Main driver Internet
The Internet is definitely the most important field, in which a large-scale, European testbed is urgently needed. The Internet has evolved into a critical infrastructure for our society. However, the basic architecture of today’s Internet is 30 years old and has never been designed to be a critical infrastructure for all sectors and all kinds of human interaction. Thus, a change of the Internet as we know it will be inevitable. It can be either evolutionary or revolutionary or a combination of both.
Whatever the way forward will be, developing innovative architectures, applications and services for the Internet will have three major dimensions: technological, socio-economic, and regulatory. In order to check the feasibility of novel Internet concepts, all three dimensions have to be taken into account. The vision is that large-scale European testbeds will enable the multidisciplinary testing of all three dimensions in a way that is as close as possible to real-life conditions.
There are plenty of technological challenges that require testing. The convergence of fast optical networks with mobile networks and sensor networks will lead to highly complex systems.
The socio-economic challenges of the Future Internet are no less demanding. Issues of security, accountability, and privacy as well as the economic effects of new technologies need to be closely examined.
Finally, experimental facilities and real-life testing scenarios for the Future Internet also have to take into account regulatory aspects, particularly consumer protection, privacy regulations, and national security.
First steps in FP6
Already in EU Framework Programme 6 (FP6), some European research projects, such as Panlab, OneLab, and VITAL, have explored concepts for large-scale, federated testing. In addition, an expert group on Future Internet Research and Experimentation (FIRE) has drafted recommendations that influenced the new FP7 ICT work programme. There are two major trends in large-scale testing of complex systems as envisaged in the FIRE concept: federation of existing physical testing resources and virtualisation of testing resources. Future European projects will continue to work towards a Europe-wide testbed facility that will utilise these concepts.
Requirements for federated testbeds
There are a number of requirements for federated European testbeds. They have, for instance, to support experimentation that is cutting across several domains, and they have to enable the broad involvement of large user communities.
Further characteristics of a future FIRE testing facility are that it enables design, prototyping and experimentation with advanced paradigms and architectures for the Future Internet and that it allows going beyond the connectivity layer, including, for example, the service layer, in addressing the Future Internet.
Furthermore, the future FIRE testing facility should be designed to enable a continuous feedback loop between advanced research and large-scale experimentation. Finally, it should be designed in way that enables the effective involvement of end-users and standardised ways for socio-economic evaluations.
There are still many issues to be tackled on the way towards a European federated testbed respectively a FIRE facility.

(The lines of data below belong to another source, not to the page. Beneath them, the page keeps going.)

| formula | space group | system | experiment | method | remark | result |
|---|---|---|---|---|---|---|
| Sc2O2S | P63/mmc | neutral O vacancy, 30-atom cell | - | optB88-vdW | - | computed widest gap near the Fermi level 1.370 eV; computed gap between filled and empty levels 0.611 eV |
| wurtzite gallium nitride | P6<sub>3</sub>mc, No. 186 | - | band gap 3.5 eV (wurtzite, 300 K) | HSE06@PBE | - | computed widest gap near the Fermi level 2.925 eV; computed gap between filled and empty levels 2.925 eV |
| trigonal Zn<sub>3</sub>S<sub>2</sub>Se | P3m1, No. 156 | Cd incorporated on the Zn sublattice (Cd<sub>Zn</sub>) (site 6 of 6), substitution level 1/18 | - | LDA | - | computed widest gap near the Fermi level 1.158 eV; computed gap between filled and empty levels 1.158 eV |
| hexagonal In<sub>2</sub>GaAlO<sub>6</sub> | P-6m2, No. 187 | - | - | PBE | - | computed widest gap near the Fermi level 1.896 eV; computed gap between filled and empty levels 1.896 eV |
| trigonal InGaSe<sub>2</sub> | P-3m1, No. 164 | -1.2% biaxial strain in the (0001) plane | - | PBE+D3(BJ) | - | computed widest gap near the Fermi level 0.708 eV; computed gap between filled and empty levels 0.708 eV |
| monoclinic CdZn<sub>3</sub>O<sub>4</sub> | Cm, No. 8 | - | CdZn3O4 (alloy, P63mc): band gap 2.46 eV (film, near-band-edge luminescence) | HSE06+D4 | - | computed widest gap near the Fermi level 1.891 eV; computed gap between filled and empty levels 1.891 eV |
| monoclinic Sn<sub>3</sub>Ge<sub>2</sub>SiN<sub>8</sub> | Pm, No. 6 | - | - | PBE | - | computed widest gap near the Fermi level 0.857 eV; computed gap between filled and empty levels 0.857 eV |
| triclinic GaAlO<sub>3</sub> | P1, No. 1 | neutral O monovacancy (V<sub>O</sub>) (site 5 of 6), 30-atom simulation cell | GaAlO3 (alloy, R-3c): band gap 6.45 eV (film, XPS energy-loss onset) | HSE06@PBE | - | computed widest gap near the Fermi level 3.854 eV; computed gap between filled and empty levels 3.854 eV |
| 2H-molybdenum disulfide | - | +2% biaxial strain in the (0001) plane | - | PBE0 | - | computed widest gap near the Fermi level 1.877 eV; computed gap between filled and empty levels 1.877 eV |
| rhombohedral boron subphosphide (B<sub>6</sub>P) | R-3m, No. 166 | Se incorporated on the P sublattice (Se<sub>P</sub>), substitution level 1/4 | undoped B6P (R-3m): band gap 3.3 eV (300 K, indirect) | PBEsol+D3(BJ) | - | computed widest gap near the Fermi level 1.689 eV; computed gap between filled and empty levels 0.000 eV |
| rhombohedral Sc<sub>3</sub>In<sub>2</sub>N<sub>5</sub> | R-3m, No. 166 | - | - | PBE | - | computed widest gap near the Fermi level 0.672 eV; computed gap between filled and empty levels 0.672 eV |
| rutile GeO2 | P42/mnm | Fe substituting for Ge, 25% Fe | undoped GeO2 (rutile, P42/mnm): band gap 4.68 eV | HSE06 | - | computed widest gap near the Fermi level 1.806 eV; computed gap between filled and empty levels 1.806 eV; net spin moment of the cell 2 μB; largest spin moment on one atom 1.757 μB |
| ScGa2AlO6 | R3 | neutral Ga-on-Al antisite, 40-atom cell | - | PBE | - | computed widest gap near the Fermi level 3.675 eV; computed gap between filled and empty levels 3.675 eV |
| alpha-MgH2 | P42/mnm | - | - | PBEsol | - | computed widest gap near the Fermi level 3.474 eV; computed gap between filled and empty levels 3.474 eV |
| trigonal CdZn<sub>3</sub>S<sub>4</sub> | P3m1, No. 156 | Sb incorporated on the Cd sublattice (Sb<sub>Cd</sub>), substitution level 1/4 | Cd0.25Zn0.75S (alloy, P63mc): band gap 3.2 eV (film, optical absorption) | WC | doubtful: the moment doesn't fit the electron count, so bands are partly filled on this k-mesh | computed widest gap near the Fermi level 1.290 eV; computed gap between filled and empty levels 0.000 eV |
| CuP2 | P21/c | - | band gap 1.51 eV (optical absorption edge at room temperature) | LDA | - | computed widest gap near the Fermi level 0.730 eV; computed gap between filled and empty levels 0.730 eV |
| natrotantite (Na<sub>2</sub>Ta<sub>4</sub>O<sub>11</sub>) | - | - | band gap 4.1 eV (powder, UV-vis diffuse reflectance) | LDA | - | computed widest gap near the Fermi level 3.445 eV; computed gap between filled and empty levels 3.445 eV |
| hexagonal zinc telluride | P6<sub>3</sub>mc, No. 186 | - | ZnTe (P63mc): band gap 2.3 eV (nanostructure, micro-photoluminescence of single nanowires at room temperature) | PBE0@PBE | - | computed widest gap near the Fermi level 3.099 eV; computed gap between filled and empty levels 3.099 eV |
| trigonal Cd<sub>3</sub>S<sub>2</sub>Te | P3m1, No. 156 | (0001) biaxial strain ε<sub>∥</sub> = -3%, ordered-cell indexing | - | HSE06 | - | computed widest gap near the Fermi level 0.606 eV; computed gap between filled and empty levels 0.606 eV |
| monoclinic ScYSi<sub>2</sub>O<sub>7</sub> | C2, No. 5 | - | - | HSEsol | - | computed widest gap near the Fermi level 6.609 eV; computed gap between filled and empty levels 6.609 eV |
| tetragonal YBi<sub>2</sub>O<sub>4</sub>Br | P4/mmm, No. 123 | S incorporated on the Br sublattice (S<sub>Br</sub>), substitution level 1/4 | - | r2SCAN | - | computed widest gap near the Fermi level 1.349 eV; computed gap between filled and empty levels 0.000 eV |
| gamma-germanium nitride | - | - | - | HSE06 | - | computed widest gap near the Fermi level 3.237 eV; computed gap between filled and empty levels 3.237 eV |
| monoclinic InCu<sub>7</sub>O<sub>4</sub> | C2/m, No. 12 | neutral In-on-Cu antisite defect (In<sub>Cu</sub>) (site 2 of 4), 36-atom simulation cell | - | HSE06 | - | computed widest gap near the Fermi level 0.765 eV; computed gap between filled and empty levels 0.765 eV |
| trigonal CdZnO<sub>2</sub> | P3m1, No. 156 | - | - | LAK | - | computed widest gap near the Fermi level 0.445 eV; computed gap between filled and empty levels 0.445 eV |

## Al2B4N5As [R3], Ge substituting for Al (site 2 of 2), 1 in 8
HSE06 hybrid DFT results
computed max. energy gap near E_F: 3.749 eV
computed energy separation between the highest filled and lowest empty states: 0.000 eV
total spin moment per cell: 1 Bohr magnetons
maximum atom-resolved spin moment: 0.063 Bohr magnetons

## 8H-zinc monosulfide, vanadium at the Zn position (site 2 of 4), 1 in 24
r2SCAN meta-GGA results
remark: doubtful: the run may have ended in a false, metastable or unconverged electronic or spin state
computed max. energy gap near E_F: 0.950 eV
computed energy separation between the highest filled and lowest empty states: 0.000 eV
experimental value: undoped ZnS (8H, P63mc): band gap = 3.83 eV

## Sr3Sc4O9 [R3], Y substituting for Sr (site 3 of 3), 1 in 6
HISS results
computed max. energy gap near E_F: 4.424 eV
computed energy separation between the highest filled and lowest empty states: 1.294 eV
total spin moment per cell: 1 Bohr magnetons
maximum atom-resolved spin moment: 0.066 Bohr magnetons

## SiGe [P-4m2]
TASK results
computed max. energy gap near E_F: 0.826 eV
computed energy separation between the highest filled and lowest empty states: 0.826 eV
experimental value: Si0.5Ge0.5 (alloy, amorphous): optical gap = 1.43 eV (film, hydrogenated a-Si,Ge:H, about 50 at.% Ge, magnetron sputtered, Tauc plot)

A sustainable model for operating the FIRE facility needs to be defined and put into practice. Then, the FIRE facility needs a critical mass of participants to be attractive for testbed users. Furthermore, the federation mechanisms for testbeds, as for example proposed by Panlab, have to be deployed and put into practice in a way that avoids duplication, but fosters synergies and, thus, increase the quality of testing.
Europe in the global contextThere are a number of initiatives worldwide, which are similar to Europe’s FIRE initiative. In the USA, there are the GENI and FIND programmes funded by the NSF, which also include experimental research via large-scale testbeds. In Japan, the AKARI Project works on new network architectures, using a similar approach that includes experimental research. As the Internet is and will remain a global network, Europe will cooperate with other testbed initiatives in the Future Internet area. Today, Europe appears to have a strong position in the area of federated testbeds. If the FIRE facility will be implemented as a federated, large-scale testbed within the next three years, Europe will have good prospects for a technological lead in regard to the Future Internet and other areas of telecommunications.